Baker Haus 9 Herbs & Spices Oven-Fried Chicken

This mouth-watering, herb-a-licious, crispy coated chicken is my favorite non-messy way to make fried chicken. It's a result of combining three recipes; one for the awesome coating, one for the dipping, and another for the cooking. You melt margarine (butter may burn) & shortening in the baking pan in the preheating oven.

Work quickly enough to place the chicken in the pan just after the oils are melted, but before they get too hot & start smoking. You are using the preheated prepared pan and oven as a method of 'frying', so everything needs to be nice & hot so the oils don't just soak into the coating. You may find you want to prepare the chicken ahead of the melting time, letting it sit while the oven & pan are preheating, until you learn how quickly you can go through the steps..

The coating mix makes up a large batch that can be stored away in the cupboard for several meals worth. I only use between ½ and 1 cup of it each time, depending on how much chicken I'm making.

The dipping method is known as Maryland Fried Chicken and helps keep a beautiful & tasty crust on the meat. My preference is to use legs & thighs only. I also like to use them skinless to reduce the fat content & increase the healthiness of the meal..

I set up an assembly line to prepare the pieces prior to placing in oven, using bags & shallow bowls or pie plates for the flour, egg dip, coating, & drying plate. Save the inner liner from boxes of crackers & cold cereals to use as excellent shaking bags!

Served hot for dinner or cold for a picnic lunch this is 'Fried' Chicken at its best =)

9 Herbs & Spices Coating
 2 c flour
½ c cornmeal
   3 TB sea salt
   2 TB dry mustard
1-2 TB paprika
    1 TB celery salt or seasoned salt
½-1 TB black pepper
  1   tsp ground ginger
½-1 tsp garlic granules
   ½ tsp dried oregano
   ½ tsp dried thyme leaves (or to ¼ tsp ground)

Pre Coat
½ c flour

Egg Dip
1 egg
1 TB water

**1 broiler-fryer chicken, cut up, or legs & thighs (2½ to 3½ pounds)

***

> **TASK DESCRIPTION**
From the oven-fried chicken recipe, list every ingredient in the 9 Herbs & Spices Coating whose amount is given in tablespoons (TB).

> **SUPPLIED INFORMATION**
***

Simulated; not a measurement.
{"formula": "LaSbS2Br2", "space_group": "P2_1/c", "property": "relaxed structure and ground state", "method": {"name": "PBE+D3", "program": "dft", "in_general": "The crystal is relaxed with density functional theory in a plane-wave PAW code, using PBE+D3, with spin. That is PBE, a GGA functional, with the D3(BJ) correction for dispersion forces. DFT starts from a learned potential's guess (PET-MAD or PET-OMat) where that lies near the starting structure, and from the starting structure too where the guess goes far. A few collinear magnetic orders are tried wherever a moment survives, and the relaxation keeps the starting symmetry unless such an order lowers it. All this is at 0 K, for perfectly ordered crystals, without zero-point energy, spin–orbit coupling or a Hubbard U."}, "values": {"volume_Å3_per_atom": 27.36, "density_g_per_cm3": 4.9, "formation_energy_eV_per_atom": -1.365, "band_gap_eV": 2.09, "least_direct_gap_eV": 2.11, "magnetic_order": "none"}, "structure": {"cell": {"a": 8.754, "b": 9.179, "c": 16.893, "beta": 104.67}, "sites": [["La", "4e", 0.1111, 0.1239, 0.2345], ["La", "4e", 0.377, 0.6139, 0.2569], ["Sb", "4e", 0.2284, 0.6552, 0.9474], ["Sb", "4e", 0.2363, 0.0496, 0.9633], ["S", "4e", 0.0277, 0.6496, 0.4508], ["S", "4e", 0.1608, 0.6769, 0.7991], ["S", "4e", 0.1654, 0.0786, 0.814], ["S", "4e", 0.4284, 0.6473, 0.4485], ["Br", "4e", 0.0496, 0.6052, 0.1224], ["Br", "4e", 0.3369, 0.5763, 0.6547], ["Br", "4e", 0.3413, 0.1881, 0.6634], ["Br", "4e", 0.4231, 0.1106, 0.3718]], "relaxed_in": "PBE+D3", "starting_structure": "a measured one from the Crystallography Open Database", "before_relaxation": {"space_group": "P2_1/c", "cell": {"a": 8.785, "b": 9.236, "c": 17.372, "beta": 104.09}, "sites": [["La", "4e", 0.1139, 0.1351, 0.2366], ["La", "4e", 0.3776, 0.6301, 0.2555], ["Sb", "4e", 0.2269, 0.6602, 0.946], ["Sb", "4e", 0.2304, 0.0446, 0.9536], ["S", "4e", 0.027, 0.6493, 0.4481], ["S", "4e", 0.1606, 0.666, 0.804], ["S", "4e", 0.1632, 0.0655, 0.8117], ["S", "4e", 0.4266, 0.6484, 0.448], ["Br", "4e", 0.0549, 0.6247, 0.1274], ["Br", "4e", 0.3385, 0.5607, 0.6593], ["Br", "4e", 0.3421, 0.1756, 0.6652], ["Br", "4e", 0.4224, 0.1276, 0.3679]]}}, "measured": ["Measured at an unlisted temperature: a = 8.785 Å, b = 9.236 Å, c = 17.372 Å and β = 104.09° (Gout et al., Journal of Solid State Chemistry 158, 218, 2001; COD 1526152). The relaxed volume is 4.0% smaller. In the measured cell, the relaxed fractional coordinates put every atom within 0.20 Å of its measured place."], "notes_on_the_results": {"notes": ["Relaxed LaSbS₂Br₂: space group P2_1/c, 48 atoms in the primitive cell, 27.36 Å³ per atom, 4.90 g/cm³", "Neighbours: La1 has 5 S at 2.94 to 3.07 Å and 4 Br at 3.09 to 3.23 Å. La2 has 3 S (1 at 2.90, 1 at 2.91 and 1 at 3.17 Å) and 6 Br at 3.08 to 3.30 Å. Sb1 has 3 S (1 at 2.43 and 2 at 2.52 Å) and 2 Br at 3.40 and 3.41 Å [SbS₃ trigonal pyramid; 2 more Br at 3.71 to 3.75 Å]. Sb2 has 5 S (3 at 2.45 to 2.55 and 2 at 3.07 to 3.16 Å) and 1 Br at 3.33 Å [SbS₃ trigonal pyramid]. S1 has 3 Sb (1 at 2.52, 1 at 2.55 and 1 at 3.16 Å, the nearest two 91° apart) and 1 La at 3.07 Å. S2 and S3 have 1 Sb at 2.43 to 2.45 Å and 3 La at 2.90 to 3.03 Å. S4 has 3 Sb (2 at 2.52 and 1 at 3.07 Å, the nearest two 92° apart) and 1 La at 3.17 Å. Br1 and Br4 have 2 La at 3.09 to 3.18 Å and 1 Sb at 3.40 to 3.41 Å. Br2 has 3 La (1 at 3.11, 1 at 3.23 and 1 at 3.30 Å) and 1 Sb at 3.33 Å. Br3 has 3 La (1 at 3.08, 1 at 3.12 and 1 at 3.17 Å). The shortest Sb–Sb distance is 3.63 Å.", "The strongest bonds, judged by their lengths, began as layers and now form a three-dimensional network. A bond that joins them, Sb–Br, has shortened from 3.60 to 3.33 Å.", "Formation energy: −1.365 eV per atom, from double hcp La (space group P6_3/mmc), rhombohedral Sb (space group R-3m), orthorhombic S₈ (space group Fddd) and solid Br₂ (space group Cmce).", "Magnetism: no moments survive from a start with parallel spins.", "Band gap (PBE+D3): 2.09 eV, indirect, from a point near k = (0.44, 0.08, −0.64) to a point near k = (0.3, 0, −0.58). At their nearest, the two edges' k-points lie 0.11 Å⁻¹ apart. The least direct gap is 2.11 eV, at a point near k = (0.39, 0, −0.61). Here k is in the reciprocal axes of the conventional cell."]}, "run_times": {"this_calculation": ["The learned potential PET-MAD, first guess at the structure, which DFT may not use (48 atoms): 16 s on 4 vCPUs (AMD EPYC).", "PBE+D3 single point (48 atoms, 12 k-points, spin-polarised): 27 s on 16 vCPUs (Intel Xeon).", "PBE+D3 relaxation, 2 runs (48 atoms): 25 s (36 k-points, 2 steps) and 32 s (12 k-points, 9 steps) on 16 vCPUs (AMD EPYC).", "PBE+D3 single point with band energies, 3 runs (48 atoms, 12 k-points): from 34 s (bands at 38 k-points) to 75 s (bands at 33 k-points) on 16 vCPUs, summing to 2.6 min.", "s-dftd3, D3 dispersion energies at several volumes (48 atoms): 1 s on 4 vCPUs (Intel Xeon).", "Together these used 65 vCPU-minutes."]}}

***

> **OUTPUT**
sea salt, dry mustard, paprika, celery salt or seasoned salt, black pepper